Within the entries below, the lines from the one with "tetragonal vanadium dioxide" through the one with "LiCdH2 in P4/mmm, at" are to be set down exactly, both ends kept.

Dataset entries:
┄┄┄┄┄┄
Computed values

MoRu2Al in Fm-3m, on the lattice of NbRu2Al / DFT-PBE / DOS within ~0.2 eV of E<sub>F</sub> 1.036 states/eV per atom / avg. Fermi velocity v<sub>F</sub> 2.252 10⁵ m/s / Hill-averaged shear modulus G<sub>H</sub> 71.50 GPa / modulus of elasticity (Hill average) 192.5 GPa / elastic constant C<sub>11</sub> 271.1 GPa / elastic constant C<sub>12</sub> 176.9 GPa
cubic Na<sub>2</sub>OsBr<sub>6</sub> in #225 / WC / DOS within ~0.2 eV of E<sub>F</sub> 0.493 states/eV per atom / near-E<sub>F</sub> spin polarization -83.76 % / maximum atom-resolved spin moment 1.147 μB
orthorhombic TiMo<sub>3</sub>Ru<sub>4</sub> in #65, with the lattice vectors of TiNb<sub>3</sub>Ru<sub>4</sub> / DFT-PBE / DOS within ~0.2 eV of E<sub>F</sub> 0.732 states/eV per atom
tetragonal IrCo<sub>4</sub> in #139 / PW91 / DOS within ~0.2 eV of E<sub>F</sub> 1.337 states/eV per atom / near-E<sub>F</sub> spin polarization -28.96 % / maximum atom-resolved spin moment 1.693 μB
MnFePt6 in P4/mmm, +1.6% biaxial strain in the (100) plane / DFT-PBEsol / DOS within ~0.2 eV of E<sub>F</sub> 0.852 states/eV per atom / near-E<sub>F</sub> spin polarization 0.66 % / maximum atom-resolved spin moment 3.764 μB / strain energy 6.876 meV per atom / mean biaxial stress (tension positive) 4.548 GPa
SnGe7 in R3m, +3% biaxial strain in the (0001) plane, other dimensions held / DFT-PBE / DOS within ~0.2 eV of E<sub>F</sub> 0.080 states/eV per atom / strain energy 18.06 meV per atom / mean biaxial stress (tension positive) 3.429 GPa
trigonal Ge<sub>2</sub>Al<sub>2</sub>Te<sub>5</sub> in #164, with the lattice vectors of Ge<sub>2</sub>Ga<sub>2</sub>Te<sub>5</sub> / rev-vdW-DF2 (remark: doubtful) / DOS within ~0.2 eV of E<sub>F</sub> 0.125 states/eV per atom
monoclinic CuZr in #8 / DFT-PBE / DOS within ~0.2 eV of E<sub>F</sub> 1.025 states/eV per atom / relative energy E<sub>rel</sub> vs. the CsCl-type polymorph -13.83 meV per atom
hexagonal TaVN<sub>2</sub> in #187, 6 GPa / DFT (LDA) / DOS within ~0.2 eV of E<sub>F</sub> 0.105 states/eV per atom
tetragonal Ti<sub>2</sub>Ga<sub>2</sub>SnGe in #99, (001) biaxial strain, ε = -2.4% / DFT-PBEsol / DOS within ~0.2 eV of E<sub>F</sub> 0.554 states/eV per atom / strain energy 12.62 meV per atom / mean biaxial stress (tension positive) -5.152 GPa
orthorhombic ordered NiGe<sub>0.5</sub>Si<sub>0.5</sub> in #26, (001) biaxial strain, ε = +1.5% / DFT (LDA) / DOS within ~0.2 eV of E<sub>F</sub> 0.287 states/eV per atom / strain energy 4.296 meV per atom / mean biaxial stress (tension positive) 3.960 GPa
tetragonal LaInBi in #109 / revPBE / DOS within ~0.2 eV of E<sub>F</sub> 0.541 states/eV per atom
tetragonal Ni<sub>2</sub>CsSe<sub>2</sub> in #139 / DFT-PBE / DOS within ~0.2 eV of E<sub>F</sub> 1.142 states/eV per atom / near-E<sub>F</sub> spin polarization -16.49 % / maximum atom-resolved spin moment 0.475 μB / intraband plasma frequency ω<sub>p</sub> (isotropic average) 3.021 eV / ω<sub>p</sub> (basal plane) 3.573 eV / c-axis unscreened plasma energy 1.359 eV
tetragonal CuGaBTe<sub>4</sub> in #82, uniaxially strained by -3% along [001] / AM05 / DOS within ~0.2 eV of E<sub>F</sub> 0.409 states/eV per atom / strain energy 3.255 meV per atom / tension-positive uniaxial stress -1.135 GPa
rhombohedral Pd<sub>3</sub>Cu<sub>3</sub>Sn<sub>2</sub> in #166, with the lattice vectors of Co<sub>3</sub>Cu<sub>3</sub>Sn<sub>2</sub> / PW91 / DOS within ~0.2 eV of E<sub>F</sub> 0.275 states/eV per atom
hexagonal Ni<sub>4</sub>AlSi in #187, with the lattice vectors of Ni<sub>4</sub>InSi / DFT-PBEsol / DOS within ~0.2 eV of E<sub>F</sub> 0.585 states/eV per atom
AuCu in Amm2 / WC / DOS within ~0.2 eV of E<sub>F</sub> 0.256 states/eV per atom / avg. Fermi velocity v<sub>F</sub> 11.55 10⁵ m/s
orthorhombic YAlSi in #63 / DFT-PBEsol / DOS within ~0.2 eV of E<sub>F</sub> 0.281 states/eV per atom
tetragonal CoNi<sub>2</sub>Ge<sub>6</sub> in #139, with the lattice vectors of CoNi<sub>2</sub>Si<sub>6</sub> / WC+SOC / DOS within ~0.2 eV of E<sub>F</sub> 0.253 states/eV per atom
tetragonal CaCo<sub>2</sub>As<sub>2</sub> in #139 / DFT-PBEsol / DOS within ~0.2 eV of E<sub>F</sub> 0.579 states/eV per atom / near-E<sub>F</sub> spin polarization 23.31 % / maximum atom-resolved spin moment 0.625 μB [observed: ordered moment 0.37 μB (for Co, 10 K, saturation magnetisation)]
hexagonal TaNbVN<sub>3</sub> in #174, (0001) biaxial strain, ε = -4.5% / DFT-PBE (remark: doubtful: the k-mesh, or the interpolation on it, may be too coarse) / DOS within ~0.2 eV of E<sub>F</sub> 0.196 states/eV per atom
tetragonal vanadium dioxide (VO<sub>2</sub>) in #136, with the lattice vectors of NbO<sub>2</sub> / DFT-PBE / DOS within ~0.2 eV of E<sub>F</sub> 0.639 states/eV per atom / near-E<sub>F</sub> spin polarization 99.71 % / maximum atom-resolved spin moment 1.119 μB
fcc copper / rSCAN / DOS within ~0.2 eV of E<sub>F</sub> 0.280 states/eV per atom / avg. Fermi velocity v<sub>F</sub> 11.61 10⁵ m/s
CsCl-type HfRu / DFT-PBE / DOS within ~0.2 eV of E<sub>F</sub> 0.215 states/eV per atom / avg. Fermi velocity v<sub>F</sub> 6.681 10⁵ m/s / intraband plasma frequency ω<sub>p</sub> (isotropic average) 4.457 eV / directionally averaged resistivity–mean free path product 20.35 10⁻¹⁶ Ω m²
CoFe in Imma / DFT-PBE / DOS within ~0.2 eV of E<sub>F</sub> 0.619 states/eV per atom / avg. Fermi velocity v<sub>F</sub> 4.140 10⁵ m/s / near-E<sub>F</sub> spin polarization -54.09 % / maximum atom-resolved spin moment 2.736 μB [observed: CoFe (Pm-3m): ordered moment 2.9 μB (for Fe, ordered alloy, neutron diffraction and magnetometer)]
cubic Zr<sub>6</sub>NiZn in #200 / DFT-PBEsol / DOS within ~0.2 eV of E<sub>F</sub> 1.288 states/eV per atom
rhombohedral ordered Sn<sub>0.125</sub>Ge<sub>0.625</sub>Si<sub>0.25</sub> in #160, (0001) biaxial strain, ε = -1.5% / DFT-r2SCAN / DOS within ~0.2 eV of E<sub>F</sub> 0.047 states/eV per atom
rhombohedral Mo<sub>2</sub>CB in #166 / SCAN / DOS within ~0.2 eV of E<sub>F</sub> 0.371 states/eV per atom / avg. Fermi velocity v<sub>F</sub> 4.149 10⁵ m/s
CsCl-type YCu, 3 GPa / SCAN / DOS within ~0.2 eV of E<sub>F</sub> 0.530 states/eV per atom / avg. Fermi velocity v<sub>F</sub> 6.499 10⁵ m/s
LiCdH2 in P4/mmm, at 5 GPa / DFT-PBEsol / DOS within ~0.2 eV of E<sub>F</sub> 0.158 states/eV per atom / avg. Fermi velocity v<sub>F</sub> 9.696 10⁵ m/s
TiVMn2B2 in Fmm2, +4.5% shear strain between [010] and [100] / DFT-PBEsol / DOS within ~0.2 eV of E<sub>F</sub> 0.848 states/eV per atom / near-E<sub>F</sub> spin polarization 8.80 % / maximum atom-resolved spin moment 0.319 μB / strain energy 14.45 meV per atom / shear stress 10.58 GPa
trigonal SnSi<sub>3</sub>C<sub>2</sub>Ge<sub>2</sub> in #156 / DFT (LDA) / DOS within ~0.2 eV of E<sub>F</sub> 0.196 states/eV per atom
┄┄┄┄┄┄
=== The answer ===
tetragonal vanadium dioxide (VO<sub>2</sub>) in #136, with the lattice vectors of NbO<sub>2</sub> / DFT-PBE / DOS within ~0.2 eV of E<sub>F</sub> 0.639 states/eV per atom / near-E<sub>F</sub> spin polarization 99.71 % / maximum atom-resolved spin moment 1.119 μB
fcc copper / rSCAN / DOS within ~0.2 eV of E<sub>F</sub> 0.280 states/eV per atom / avg. Fermi velocity v<sub>F</sub> 11.61 10⁵ m/s
CsCl-type HfRu / DFT-PBE / DOS within ~0.2 eV of E<sub>F</sub> 0.215 states/eV per atom / avg. Fermi velocity v<sub>F</sub> 6.681 10⁵ m/s / intraband plasma frequency ω<sub>p</sub> (isotropic average) 4.457 eV / directionally averaged resistivity–mean free path product 20.35 10⁻¹⁶ Ω m²
CoFe in Imma / DFT-PBE / DOS within ~0.2 eV of E<sub>F</sub> 0.619 states/eV per atom / avg. Fermi velocity v<sub>F</sub> 4.140 10⁵ m/s / near-E<sub>F</sub> spin polarization -54.09 % / maximum atom-resolved spin moment 2.736 μB [observed: CoFe (Pm-3m): ordered moment 2.9 μB (for Fe, ordered alloy, neutron diffraction and magnetometer)]
cubic Zr<sub>6</sub>NiZn in #200 / DFT-PBEsol / DOS within ~0.2 eV of E<sub>F</sub> 1.288 states/eV per atom
rhombohedral ordered Sn<sub>0.125</sub>Ge<sub>0.625</sub>Si<sub>0.25</sub> in #160, (0001) biaxial strain, ε = -1.5% / DFT-r2SCAN / DOS within ~0.2 eV of E<sub>F</sub> 0.047 states/eV per atom
rhombohedral Mo<sub>2</sub>CB in #166 / SCAN / DOS within ~0.2 eV of E<sub>F</sub> 0.371 states/eV per atom / avg. Fermi velocity v<sub>F</sub> 4.149 10⁵ m/s
CsCl-type YCu, 3 GPa / SCAN / DOS within ~0.2 eV of E<sub>F</sub> 0.530 states/eV per atom / avg. Fermi velocity v<sub>F</sub> 6.499 10⁵ m/s
LiCdH2 in P4/mmm, at 5 GPa / DFT-PBEsol / DOS within ~0.2 eV of E<sub>F</sub> 0.158 states/eV per atom / avg. Fermi velocity v<sub>F</sub> 9.696 10⁵ m/s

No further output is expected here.